DESCRIPTION OF THE TASK
According to the newsletter on Atlantian heralds, what is the office of Golden Dolphin "at its most basic"?

SOURCE EXTRACT
+++++
Artwork credit: Maestra Julianna Fiorentini

 

 

 

Greetings from your fearless leader!

 

Now that summer is in full swing, it also means Pennsic approaches, and so too, do our plans for the great war! Lots of heraldic activities, education and fun are available at Pennsic. For example:

 

 

Pennsic is full of the use of heraldry. So, go and enjoy it! I’ll see you there!!!

 

Remember to keep well-hydrated and use your sunscreen during these warm, sunny months! Being an active herald means getting out there and participating. Take care of yourself and your health, so you can do it more often!

 

I am still working on an Atlantian heralds' T-shirt design and will post it on the heralds' list when I have it all worked out. Watch for news!

 

And while we’re talking about it, if you aren’t on the heralds e-list, why the heck not??? Not only do I impart important info there and discuss matters of policy, we have great heraldic discussions, fun activities, and lots of heraldic education happens! From the online quizzes, to the heraldic definition rounds, to sharing new links and where to find good reference books, it’s the place to be, if you want to be the best herald you can. And I hope you all desire to be that. It’s good to be a herald in Atlantia!

 

Folks sometimes ask me why I expect to see several months of consistent commentary out of potential Golden Dolphin candidates. Really, it’s simple. Golden Dolphin, at its most basic, is an office of paperwork deadlines. Yes, having some skills in understanding armory/name construction and documentation is handy, but even more important is being able to keep up with the monthly deadlines for processing of those submissions. So, to me, not only do I get to see where you lie in the knowledge base, but I also get to see how dedicated you can be towards meeting deadlines. Yes, perhaps you meet your daily paperwork deadlines, but how do I have any proof of that? How do I know that when time gets tight, that you won’t blow off the submissions deadlines, or even worse, stuff part of the submissions into the mattress, thinking "oh, I’ll put out a small letter and just process the rest of them next month"? You know what happens when you start doing that? You get behind, and begin down the path to malfeasance. We have a fiduciary duty to process the submissions (and fees) in a timely fashion, and if you cannot display to me six months of consistently meeting commentary deadlines, then how do I have any surety and peace of mind that you can meet two years of LOI deadlines? We are ALL busy. Now, perhaps more than at any time I can remember over the last 20 years. The person I want for the next Golden Dolphin, I want to be someone whose heart is dedicated to processing submissions for Atlantia to the best of their ability; the person who identifies themselves first and foremost, as a herald, and has a true love of heraldry. You don’t have to be the top book herald, but you do have to be able to say "o.k., I have to set aside this time, JUST for heraldry, for Atlantia’s submitters" and actually do it. I’m looking for dedication, dependability, and love. That’s who the next Golden Dolphin is. So, look inside and see if you are that guy/girl. And if you are, drop me a line so I can be watching, as you crank out commentary for the next six months. I’m looking forward to it! ;-)
+++++
AVAILABLE DATA
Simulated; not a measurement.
{"formula": "CsGdTe2", "space_group": "R-3m", "property": "electric field gradients and quadrupole couplings", "method": {"name": "r²SCAN+rVV10", "program": "dft", "known_error": "In our tests on 74 crystals, none a known magnet or with a U, 83 quadrupole couplings lay typically 10% from the measured ones, but small ones can be far off, and in four salts with nearly degenerate d orbitals Fe's Mössbauer splittings were mostly 1.6 to 3 times too large."}, "notes": ["The gradients are for atoms at rest. Vzz is the tensor's principal value of largest size. A coupling is the size of eQVzz/h, for the isotope's tabulated quadrupole moment Q (Stone, IAEA, INDC(NDS)-0833, 2021).", "Spin–orbit coupling is left out, which can move the gradients at and beside Gd and Te. In our tests it moved some heavy elements' by next to nothing, and Bi's in Bi₂Se₃ by over half.", "The gradient at Gd is less sure than the known error says: in our tests on three metals, Gd's was 0.4 to 1.6 times the measured one.", "The gradients are those of the magnetic state, whose order, uneven filling of the orbitals or slight distortion can give a site a gradient or an asymmetry that the structure's symmetry forbids. Where it makes a site's atoms differ, the largest is given. An NQR line leaves out the hyperfine field of that order, which would split it.", "The remaining notes are on the crystal's structure and ground state.", "The gap in r²SCAN+rVV10 is typically 20 to 30% too narrow, by our tests.", "With spin–orbit coupling a gap in r²SCAN+rVV10 is usually too narrow, so it needn't be nearer the real one than the gap without.", "r²SCAN+rVV10 can choose the wrong magnetic order, or give one to a crystal that really has none."], "structure": {"cell": {"a": 4.541, "c": 26.573}, "sites": [["Cs", "3a", 0, 0, 0], ["Gd", "3b", 0, 0, 0.5], ["Te", "6c", 0, 0, 0.2309]], "relaxed_in": "r²SCAN+rVV10", "starting_structure": "a calculated one from the Alexandria database"}, "values": {"sites": {"Cs": {"Vzz_1e21_V_per_m2": -10.1, "asymmetry": 0.0, "Vzz_axis": "along c", "isotope": "133Cs", "quadrupole_coupling_size_MHz": 0.836, "highest_NQR_line_MHz": 0.179}, "Gd": {"Vzz_1e21_V_per_m2": 1.12, "asymmetry": 0.06, "isotope": "155Gd", "quadrupole_coupling_size_MHz": 34.5, "highest_NQR_line_MHz": 17.2}, "Te": {"Vzz_1e21_V_per_m2": -0.57, "asymmetry": 0.06}}}, "ground_state": {"method": "r²SCAN+rVV10", "program": "dft", "energy_above_hull_meV_per_atom": 0, "magnetic_order": "antiferromagnetic"}, "run_times": {"this_property": ["r²SCAN+rVV10 single point with electric field gradients (8 atoms, 128 k-points, spin-polarised): 24 s on 16 vCPUs (Intel Xeon)."]}}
+++++
TASK RESPONSE
An office of paperwork deadlines.